Spanish with English subtitles

Once available only on poor VHS copies circulated among aficionados, this legendary, taboo-breaking horror classic’s disturbing imagery helped keep it out of easy public viewing. A Hitchcockian thriller with salutes to Night of the Living Dead and Lord of the Flies. While vacationing on the remote island of Almanzora, Tom and his pregnant wife, Evelyn, notice only giggling children. They wonder where all the adults are, until Tom discovers that the demonic youths have killed them all. Unflinchingly horrific and unapologetically downbeat, Who Can Kill a Child was heavily censored for its American release in 1976 as Island of the Damned, in reference to the classic Village of the Damned.
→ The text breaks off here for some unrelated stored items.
beta-Y2Si2O7 in C2/m, -1% biaxial strain in the (001) plane
functional: HSE06+BSE
refractive index at 589 nm including excitonic effects: 1.847
observed: unstrained Y2Si2O7 (phase not stated): refractive index 1.744 (at 589 nm, greatest principal value)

crystal	symmetry	case	method	remark	result
H-capped silicon (100)-(2×1) surface, one H on each atom of the dimers	-	reaction SiH2I2 → SiH2I* + I* (opening one of the surface's Si-Si bonds), A = 1.18 nm², P = 10 Pa	transition-state theory on r2SCAN+rVV10	this method missed its lab check on sticking probabilities; with estimated vibrations	log10(ν / s⁻¹) of the reaction out of the adsorbed state at 250 °C 13.1; log k (base 10, k in s⁻¹) for the surface reaction from the adsorbed state at 250 °C -4.9
the reaction SiN* → N* + Si* on Ni/Si-terminated NiSi(111)	-	-	harmonic transition-state theory on RPBE//rev-vdW-DF2	a lower minimum than the products' lies just after the saddle	log10 of the backward rate constant in site⁻¹ s⁻¹ at 300 °C and unit coverages 2.8
amorphous In-Ga-Zn oxide (In:Ga:Zn = 4:1:1)	-	12 Ga atoms, defect-free, quenched sample 3	LAK on r2SCAN geometries	such values missed their lab check; a learned potential made the glass	mean absolute C_Q(⁷¹Ga) (all sites) 13.6 MHz; average absolute nuclear quadrupole coupling constant (C_Q) of ⁷¹Ga for the 7 sites with 4-fold oxygen coordination 15.8 MHz; average absolute nuclear quadrupole coupling constant (C_Q) of ⁷¹Ga for the 4 sites with 5-fold oxygen coordination 11.3 MHz
α-quartz silicon(IV) oxide	-	Ir_Si, μ_tot(q = 0) = 3 μB, μ_tot(q = -1) = 2 μB, q = -1 in a metastable atomic configuration	hybrid DFT (HSE06)	from an extrapolated curve; such barriers missed their lab check, and real ones can be far lower	classical electron-capture energy barrier from the crossing of the configuration-coordinate curves, initial charge 0 1.88 eV
a-InGaZnO (In:Ga:Zn = 1:1:4)	-	O atom (bonded to 2 In and 1 Zn at 1.96 to 2.08 Å), pristine structure from quench run 4	HSE06 on r2SCAN geometries	such values missed their lab check; a learned potential made the glass	NQCC C_Q for ¹⁷O 6.26 MHz
gaseous IrCp(CO)(PMe3)	-	name: carbonyl(cyclopentadienyl)(trimethylphosphine)iridium	ωB97M-V without VV10//ωB97X-D3(BJ)	not checked against measurements	electronic contribution to the mean static polarizability 24.7 Å^3
Langmuir–Hinshelwood step MoO2F2* + AlH2* → AlH2F* + MoO2F* on Mo(110)	-	-	rev-vdW-DF2	this method missed its lab check; a lower path, on which other bonds change too, may exist	E_act vs. separately adsorbed reactants 0.51 eV
H atom elimination from GeHF3 upon gas-phase electron capture to leave the GeF3⁻ anion	-	-	ωB97M-V//ωB97X-D3(BJ)	not checked against measurements	thermodynamic threshold (T = 0 K) -0.24 eV
the gas-phase dissociation InH(OH)2⁻ → InH(OH)⁻ + OH	-	-	ωB97M-V//ωB97X-D3(BJ)	not checked against measurements	0 K dissociation energy 2.86 eV
rutile-type TiO2 with 2 Al and 1 Mo substituted on the Ti sublattice per 8-formula-unit cell	-	Imm2 symmetry, lowest in energy of the configurations tested, relaxed at zero stress	HSE06 on r2SCAN+rVV10 geometries	not checked against measurements	calculated electronic band gap 2.9 eV
cubic cadmium(II) telluride (CdTe)	F-43m, cubic	interstitial-type Frank partial dislocation, 1/3⟨111⟩ partial dislocation, line along ⟨110⟩, fault in the (111) plane, core configuration of lowest energy found, periodic dipoles with 24 Å between cores	dielectric-dependent r2SCAN hybrid on r2SCAN geometries	the same calculation in HSE06 missed its lab check	highest occupied electronic state of the two cores, referenced to the bulk valence band edge (bulk Eg = 1.82 eV) 0.30 eV; lowest empty electronic level of the two cores, referenced to the bulk Ev (Eg,bulk = 1.82 eV) 1.77 eV
anatase polymorph of TiO2 with 1 O-site vacancy and substitution of 2 Ti by Dy per 16 formula units	-	most stable of the configurations tested, unstressed, P1 space group	r2SCAN+rVV10	not checked against measurements; the anatase cell is probably only metastable	ECN of Dy 5.7; maximum dysprosium offset with respect to its site in the ideal structure 0.09 angstrom; maximum oxygen offset with respect to its site in the ideal structure 0.58 angstrom
interstitial N at the coincidence interface of tetragonal MoSi2(110) with Ti(0001)	-	area per solute 0.71 nm², surface cell ratio 4:9, relative rotation 0.1°, residual Ti strain 2.8% / 2.5%	DFT (PBEsol)	not checked against measurements; an idealized interface, with no sites tried inside the Ti	E_seg at the most stable site, relative to a bulk MoSi2 interstitial site (negative = bound) -5.47 eV
gaseous Sb(NMe2)	-	-	ωB97M-V//PBE0-D3(BJ)	a ground state's spin is unsure	ΔE(BS singlet − triplet) 6.9 kJ/mol
bare Pt(111)	-	C atom (in C9H9O3Ru; bonded to O and Ru, and to Pt of the surface; one of 2 alike) of the adsorbed product of the step Ru(dmbd)(CO)3 → C9H9O3Ru* + H* (Ru(dmbd)(CO)3 dissociates at a C-H bond of one of the diene's methyls; dmbd = 2,3-dimethylbutadiene), coverage 0.94 per nm²	PBEsol ΔSCF on r2SCAN+rVV10 geometries	not checked against measurements; the program warned about the relaxation's electronic state; the product may have lower forms	chemical shift ΔEb of the C 1s photoelectron line, aligned to vacuum by adding the pre-adsorption work function and referred to C attached to O and Ru in gas-phase Ru(dmbd)(CO)3 -1.27 eV
amorphous InGaZnO4 with 6.9 OH per nm²	-	reaction C6H6N* + H* → aniline at a full inhibitor layer of aniline (bound by aniline + OH* → C6H6N* + H2O; 4.3 per nm²), 1.16 nm² cell	transition-state theory on optB88-vdW//r2SCAN+rVV10	r2SCAN+rVV10 missed its lab check on layers' densities and losses; one patch of a glass that a learned potential made; the loss may only thin the layer; the slab has a lower form	base-10 logarithm of the per-site net rate in s⁻¹ at 150 °C, assuming no competing reactions -3.5; base-10 logarithm of the per-site net rate in s⁻¹ at 250 °C, assuming no competing reactions -0.3; base-10 logarithm of the per-site net rate in s⁻¹ at 350 °C, assuming no competing reactions 1.9; base-10 logarithm of the per-site net rate in s⁻¹ at 450 °C, assuming no competing reactions 3.5
aqueous cleavage of the Si-N bond of Si(NH2)2(OH)-NHSiH3 (a cluster model of silicon nitride) by H2O2 (keeping its O-O bond)	-	1 M etchant, 3 more waters treated explicitly, associative channel	ωB97M-V/C-PCM//B3LYP-D4	this method missed its lab check	relative Gibbs energy of TS4 (Si-N bond breaking, 25 °C, separated reactants set to zero) 40.0 kJ/mol; Gibbs free energy of the product complex relative to the separated reactants at 25 °C -32.8 kJ/mol
CpH adsorbed on Ru(0001), with a quarter layer of O in hcp hollows (2×2)	-	adsorbed as the whole molecule, 0.99 per square nanometre	r2SCAN+rVV10	a bond of the surface opens	closest bonding distance of adsorbate C to surface Ru 2.17 angstrom; closest bonding distance of adsorbate C to surface O 1.44 angstrom; largest Δd(C-C) on adsorption 0.180 angstrom; largest change in C-H bond length on adsorption 0.014 angstrom
hydrogenated amorphous silicon carbide (SiC:H) with 42% H (modelled as Si40C44H60)	-	reaction Si-CH3 + H2 → Si-H + CH4 of one molecule with one Si-CH3 bond, at one 1.88 Å bond picked as typical, with the attacked Si bonded to 4 C, and the leaving C to 3 H and 1 Si at angles of 106°, 108° and 120° to the bond	r2SCAN+rVV10	barely checked against measurements; the glass is a bond-switching model; other bonds change too; probably about 0.2 eV too low, to judge by coupled cluster on molecules	energy of the transition state with respect to the separated reactants (free molecule and glass) 2.97 eV; energy barrier relative to the most stable pre-reaction complex at the bond 2.84 eV
polar orthorhombic (Pca21) Hf0.5Zr0.5O2 with Ce on 3.12% of the cation sites	-	stress-free, one quasi-random Zr16Hf15CeO64 cell	r2SCAN+rVV10	-	effective coordination number (ECN) of Ce 6.7; mean interatomic distance from Ce to its bonded neighbors 2.259 angstrom; effective coordination number (ECN) of Hf 6.8; mean interatomic distance from Hf to its bonded neighbors 2.135 angstrom; effective coordination number (ECN) of Zr 6.8; mean interatomic distance from Zr to its bonded neighbors 2.146 angstrom
F_O in amorphous In-Ga-Zn-O (In:Ga:Zn = 2:3:1)	-	defect charge +1, fluoride anion with In–F bonds of 2.21 Å, 2.27 Å and 2.27 Å	DFT (r2SCAN)	a learned potential made the glass	maximum harmonic wavenumber ν̃_max of the defect atoms, host held fixed 335 cm^-1; net atomic charge of that F from Bader analysis -0.79 e
amorphous Si3N4 with 4.3 NH2 and 4.3 NH per nm²	-	bis(ethylcyclopentadienyl)ruthenium adsorbed on a full inhibitor layer of acetic acid (bound by AcOH + NH2* → C2H3O2* + NH3; 4.3 per nm²), 1.16 nm² cell, gas at 10 Pa	transition-state theory on r2SCAN+rVV10	not checked against measurements; one patch of a glass that a learned potential made; the slab has a lower form; with estimated vibrations	log10 of the equilibrium fractional coverage by the intact molecule at 250 °C, ignoring reactions -7.0
gas-phase ligand exchange between SnCl2 and Zn(C2H5)2 to form Sn(C2H5)Cl and Zn(C2H5)Cl	-	-	collision-limit rate theory on r2SCAN-D4//ωB97X-D3(BJ)	not checked against measurements; no saddle was found, and the real rate may be far lower	upper limit to log₁₀ k at 100 °C (high-pressure limit, k in cm³ molecule⁻¹ s⁻¹) -9.7; upper limit to log₁₀ k at 200 °C (high-pressure limit, k in cm³ molecule⁻¹ s⁻¹) -9.6; upper limit to log₁₀ k at 300 °C (high-pressure limit, k in cm³ molecule⁻¹ s⁻¹) -9.6; upper limit to log₁₀ k at 400 °C (high-pressure limit, k in cm³ molecule⁻¹ s⁻¹) -9.6
one rhenium atom on free-standing monolayer 1H-WSe2 with one tungsten vacancy	-	-	HSE06+rVV10 on r2SCAN+rVV10 geometries	the same calculation in r2SCAN+rVV10 missed its lab check	most favorable site energy, adatom on the perfect sheet as reference -11.81 eV
cubic gallium monoarsenide (GaAs)	F-43m, cubic	Mg_Ga at the As-core Lomer edge dislocation, Burgers vector 1/2⟨110⟩, line along ⟨110⟩, glide plane (001), core structure: 5/7 ring, one defect per 16.0 Å of line	DFT (r2SCAN)	the crystal between the cell's cores is strongly sheared	Mg nearest-neighbour distance at the dislocation core (q = -1) 2.62 angstrom; Löwdin Q(Mg), core site, charge state -1 1.40 e; separation between the most favourable binding site and the centre of the dislocation core in charge state -1 3.1 angstrom; Voronoi excess volume, before segregation, of its most favourable core site at charge -1 18.9 %
gas-phase reaction AlH2(NHtBu) → AlH2(NH2) + Me2C=CH2	-	-	transition-state theory on PBE0-D3(BJ)	not checked against measurements	base-10 logarithm of the high-pressure limiting rate constant (in s⁻¹) at 200 °C -19.7; base-10 logarithm of the high-pressure limiting rate constant (in s⁻¹) at 300 °C -13.9; base-10 logarithm of the high-pressure limiting rate constant (in s⁻¹) at 400 °C -9.8
reaction of HF2⁻ with the cyclic SiF2O(SiH2O)2 cluster in water (strained SiO2 model, breaking the Si–O bond of SiF2-O)	-	1 M etchant, 3 more waters treated explicitly, associative channel	LC-ωPBE-D3(BJ)/SMD//B3LYP-D4	this method missed its lab check	Gibbs energy change ΔG for forming the prereaction complex from the separated reactants at 25 °C 21.9 kJ/mol; activation free energy from the separated reactants to the first transition state (Si–F bond formation) at 25 °C 25.8 kJ/mol; G(first intermediate, adduct) − G(separated reactants) at 25 °C 10.5 kJ/mol; relative Gibbs energy of TS2 (Si-O formation and H transfer, 25 °C, separated reactants = 0) 22.9 kJ/mol; relative Gibbs energy of the adduct INT2 (25 °C, separated reactants as zero) 4.2 kJ/mol; Gibbs free energy change at 25 °C from the separated reactants to the third transition state (2 H transfers) 13.3 kJ/mol
dangling bond on an As atom back-bonded to two Ga atoms close to the As-terminated GaAs(001)/Al2O3 interface	-	0.7 Å into the GaAs from interface 1, the upper As-terminated (001) face of GaAs against Al2O3, total charge +1, reaction: As-H + H in a bond of the channel → bare As + H2	DFT (r2SCAN)	one path at one site in one model; the bonds that change differ from those named; an end point may not be fully relaxed; a higher saddle may be missing; more than one step, with one saddle converged; the path dips below its start; the reactants have a lower arrangement; only H's modes are counted, with one too many at the saddle; not checked against measurements	ΔZPE of the forward barrier for H -0.008 eV; zero-point energy contribution to the forward reaction barrier for deuterium -0.005 eV; zero-point correction to the reverse barrier with hydrogen 0.013 eV; ΔZPE of the reverse barrier with deuterium 0.009 eV; ZPE correction to the reaction energy (H) -0.021 eV; ZPE correction to ΔE_rxn with D in place of H -0.015 eV
reaction Rh(C2H4)2(Cp)* → Rh(cyclo[CCHCHCHCH])(C2H4)2* + H* on Rh(111) precovered with 1.3 (Cp) per nm²	-	1.57 nm² surface supercell	rev-vdW-DF2	this method missed its lab check on clean surfaces' barriers; any barrier to entering the layer is left out	apparent activation barrier, referenced to the gas-phase reactant -0.60 eV
α-tin(II) oxide	-	Ga_Sn, chemical potentials referenced to the elemental phases	rev-vdW-DF2 with HSE06 band edges	an unsure finite-size correction; not checked against measurements	defect formation energy at mid-gap 0.36 eV; stable charge state q at midgap EF -1 e
gas-phase dissociative electron attachment e⁻ + AlMe2(CH2SiMe3) → AlMe2 + CH2SiMe3⁻	-	-	ωB97M-V//ωB97X-D3(BJ)	not checked against measurements	thermodynamic threshold (T = 0 K) 2.84 eV
bare monoclinic HfO2(-111)	-	Si atom (in H6NSi2; bonded to 3 H and N; one of 2 alike) of reacted trisilylamine (split into SiH3 (on O) and H6NSi2 (on Hf)), coverage 0.76 per nm²	HSE06 ΔSCF on r2SCAN+rVV10 geometries	not checked against measurements; other products may be lower	Si 2p3/2 core-electron binding energy shift (ΔCEBE) relative to Si attached to 3 H and N in an isolated SiH3(NSi2H6) molecule -1.11 eV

Like another horror masterpiece,Rosemary’s Baby, Ibáñez Serrador’s film builds up slowly, without giving a hint of the horror that’s to come and climaxing with a battle for survival as terrifying and nihilistic as anything in Night of the Living Dead. One of the best horror films of the past 30 years, it’s been imitated many times (Children of the Corn, a Stephen King short story with a similar plot, which was followed by a popular film series, released a year after) but has never been beaten.

Press

“Comparable in tone to Nicolas Roeg’s Don’t Look Now. The closing ten minutes come from a different era in filmmaking, when horror movies could spit in the eye of the status quo and say that good does not always prevail, no matter how much we’d like it to.”SLANT MAGAZINE

“Serrador’s film is remarkably effective, slowly introducing the situation and playing on both xenophobia and cultural taboos while building an atmosphere of mounting dread.”THE NEW YORK TIMES

“Unflinchingly horrific and unapologetically downbeat, Narciso Ibáñez Serrador’s Who can Kill a child? was heavily censored for its American release in 1976 as Island of the dammed.”DARK SKY FILMS

About the Director
He was born in 1935 in Montevideo (Uruguay) and from an early age was influenced by the world of acting: his father was the Spanish theater director Narciso Ibañez Menta .He spent his childhood in Latin America accompanying their parents during their tour performances. In 1947 moved to Spain where he attended high school in the city of Salamanca He began to work with a theater company and made his theater director debut with The Glass Menagerie by Tenesse Williams. In 1963 he began to work in Spanish television with innovative programs as Historias para no dormir   and a successful TV show called Un, dos, tres…. Later he transitioned to feature films and directed such films as The house that screamed and Who can kill a child? which was international released.